Another inspector asked for my opinion on a ridge board he had seen at an inspection today. The ridge board had a very visible 1/16" or less check or crack running 4-6’ or so along the length of it. None of the rafters were separated, no sagging, no visible anomalies. He noted in the report the ridge board was cracked but functioning as intended and did not recommend any further actions. Seems reasonable to me, how about you? No photos available…it’s pretty easy to envision :). If corrective action was deemed to be required would a properly designed strong-tie or mending plate be appropriate? Kenton…what are your thoughts?
Without seeing it that sounds adequate.
He did what I’d have done, Mike.
Look how many 100+ year-old homes are just fine with no ridge at all.

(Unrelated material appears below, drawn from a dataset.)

8.75, "conductance_per_fOhm_m2": 0.08358, "perfect_crystal's_ballistic_conductance_per_fOhm_m2": {"lower grain": 0.313, "upper grain": 0.31}, "percent_of_channels_reflected": {"lower grain": 73.3, "upper grain": 73.0}, "percent_that_must_reflect_for_want_of_a_channel_at_the_same_wavevector_of_this_cell": {"lower grain": 12.0, "upper grain": 11.0}, "change_in_the_resistance_on_every_other_k_point_percent": -3.8}}, "its_range_across_methods_as_percent_of_their_mean": 28.0, "resistivity_that_one_such_boundary_across_a_line_every_10_nm_would_add_uOhm_cm": {"r²SCAN": 88.9, "PBEsol": 80.1, "LAK": 105, "PBEsol+SOC": 87.5}, "resistance_over_that_of_a_wall_that_scatters_every_electron_at_random": {"r²SCAN": 2.8, "PBEsol": 2.7, "LAK": 3.0, "PBEsol+SOC": 2.7}, "copper_by_the_same_methods": {"of": "the same boundary", "specific_resistance_fOhm_m2": {"r²SCAN": 0.196, "PBEsol": 0.195, "LAK": 0.204}, "this_one's_over_that": {"r²SCAN": 45, "PBEsol": 41, "LAK": 51}}, "another_form_of_this_boundary": {"about": "In r²SCAN, the highest form on which one of the searches ended, as the coarser mesh ranked them.", "energy_J_m2": 1.7, "specific_resistance_fOhm_m2": 9.29}, "the_boundary": {"about": "In r²SCAN, against the perfect crystal with as many atoms. An atom is disturbed if its dozen or so nearest neighbours lie, as a root mean square, over 0.26 Å from their places on either side, where one of the wrong element counts as missing.", "repeat's_area_A2": 110.8, "excess_volume_A3_per_A2": 0.57, "disturbed_atoms_per_nm2": 45.1, "thickness_of_their_layer_A": 7.9, "change_in_pairs_within_2.79_A_per_nm2": {"Al–Al": 7.2, "Al–Ir": -39.7, "Ir–Ir": 4.5}, "shortest_distances_A": {"Al–Al": {"here": 2.62, "in_the_bulk": 2.99}, "Al–Ir": {"here": 2.4, "in_the_bulk": 2.59}, "Ir–Ir": {"here": 2.54, "in_the_bulk": 2.99}}, "roomiest_hole's_distance_to_its_atoms_A": {"here": 2.27, "in_the_bulk": 1.67}}, "structure": {"repeat_in_the_plane_A": [[8.9808, 0.0, 0.0], [0.0, 12.3429, 0.0]], "lower_crystal": {"fills_the_heights_below_A": -0.181, "vectors_A": [[-2.9936, 0.0, 0.0], [0.0, -12.3429, 0.0], [0.0, 2.9042, 0.7261]], "atoms_A": [["Ir", 7.484, 6.171, 0.0], ["Al", 5.987, 7.987, -1.089]]}, "atoms_between_A": [["Ir", 7.484, 6.171, -0.002], ["Ir", 4.49, 6.171, 0.0], ["Ir", 1.497, 6.172, 0.002], ["Al", 5.986, 1.45, 0.354], ["Al", 0.001, 1.452, 0.356], ["Al", 2.994, 1.447,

A ridge makes it easy to stand and stabilize the rafters during roof construction, and it provides a handy way to fasten them into place at the peak, with or without metal connectors and on or off layout.
Spometimes it also provides backing for boundry nailing at the ridge, but not when there’s a continuous ridge vent, so it’s not that crucial for that purpose.
Sounds good…thanks for the quick reply. I’ll pass this along to him.
According to what I know ridge boards are not structural. They only help align the rafter pairs which are structural. So checks, cracks in a ridge board should not be at issue.
Different issue if your dealing with a structural ridge beam which is carrying roof load. Severe checking or cracking in that beam could effect ability to support load and will need an engineer to evaluate.
I don’t think checking is often a structural issue, even when it looks nasty. Cracking is a different story. Significant cracking would be failure.